Thermonuclear energy – Obtained by fusion

Thermonuclear energy - Obtained by fusion

Thermonuclear energy – Obtained as a result of fusion – combining atomic nuclei of light elements. In earthly conditions, it is possible to use isotopes, i.e. heavier types of hydrogen: deuterium and tritium. The former has a proton and a neutron in its nucleus, and is quite common in water. The second one, made of a proton and two neutrons, does not occur naturally. But it can easily be made from another light element, lithium.
JET (Joint European Torus)

Tritium is used in experiments at JET (Joint European Torus). Which is near Oxford, UK. It is a tokamak reactor – a donut-shaped chamber in which a magnetic field traps a heated gas, i.e. plasma. It must reach enormous temperatures, of the order of 100 million degrees Celsius, for thermonuclear reactions to start. – We have reached the point where we can test in practice what we have been preparing for for years. – explains Dr. Joelle Mailloux, co-leader of the JET science team.

This is the first such large experiment with tritium since 1997. Because the use of this isotope as a fuel together with deuterium increases the radiation level in the reactor. All equipment had to be adapted to the new working conditions. It took two years. „Once research begins, the reactor interior will be too dangerous for humans to enter. Everything must work or be repairable remotely, like on an unmanned spacecraft” – says prof. Ian Chapman, head of JET.

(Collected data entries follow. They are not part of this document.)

Surrogate-model predictions

{"compound": "4H-SiC", "system": "Ga_C–Oᵢ center", "method": "ML-estimated HSE06", "remark": "shallow levels aren't counted", "transition level above valence band (0/-1) [eV]": 1.84}
{"compound": "baddeleyite-type HfO₂", "system": "Hᵢ–Kᵢ center", "method": "ML-predicted HSE06", "remark": "shallow levels aren't counted", "transition level below conduction band (+2/0) [eV]": 1.95}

Calculated results with some random noise added

| compound | symmetry | system | method | remark | result |
|---|---|---|---|---|---|
| gallium mononitride (GaN) | - | O_N-S_N complex | approximate DFT-HSE06 | - | pairing energy (positive means attraction) for (O_N–S_N)⁰ from O_N⁺ + S_N⁺ + 2 e⁻ -0.19 eV |
| elemental silicon (Si) | - | H interstitial migration, charge state -1 | approximate DFT-r2SCAN | - | migration barrier for 3D diffusion 0.27 eV |
| monoclinic HfO2 | P21/c | C on O's site next to La on Hf's site | approximate DFT-HSE06 | - | pairing energy (positive means attraction) for (C_O–La_Hf)²⁺ from C_O³⁺ + La_Hf⁻ 1.06 eV |
| 4H-carborundum | - | Sc_Si-Hᵢ complex | approximate DFT-HSE06 | - | pairing energy (positive means attraction) for neutral defects 3.48 eV |
| indium gallium zinc oxide (InGaZnO₄) | #10 | Sn_Ga-Oᵢ complex, alloy in an ordered configuration | approximate DFT-HSE06 | Sn_Ga–O_i(+1) is lower with its parts further apart | (+/−) CTL above the VBM 2.46 eV |
| α-Al2O3 | R-3c | C on O's site next to Zr on Al's site | approximate DFT-HSE06 | - | (3+/2+) CTL above the VBM 2.16 eV |
| ordered Hf₀.₅Zr₀.₅O₂ | #7 | Ta_Hf-Oᵢ complex, alloy in an ordered configuration | approximate DFT-HSE06 | the host may rearrange around Ta_Hf–O_i(+3) | (3+/+) CTL above the VBM 0.76 eV |
| alpha-quartz silicon(IV) oxide | #154 | As_Si-Zr_Si complex | approximate DFT-HSE06 | - | pairing energy (positive means attraction) for neutral defects 0.08 eV |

If successful, the trials in the UK will pave the way for efficient and relatively clean energy production. One gram of hydrogen “burned” in a fusion reactor can give it as much as 8 tons of crude oil or 11 tons of hard coal. A few hundred kilograms of deuterium and tritium would suffice a year to meet the energy needs of the entire world. Thermonuclear reactors are also expected to produce relatively little radioactive waste.

ITER (International Thermonuclear Experimental Reactor)

The results of the experiments in JET will be used in the creation of ITER (International Thermonuclear Experimental Reactor). This is a huge reactor being built in Cadarache, France. Financed by the European Union, China, India, Japan, South Korea, Russia and the USA at the cost of USD 22 billion. The first launch of ITER is scheduled for 2025, 10 years later the reactor is to operate on a mixture of deuterium and tritium. If everything goes according to plan, it will be the first installation to obtain more energy from thermonuclear fusion than was needed to initiate it.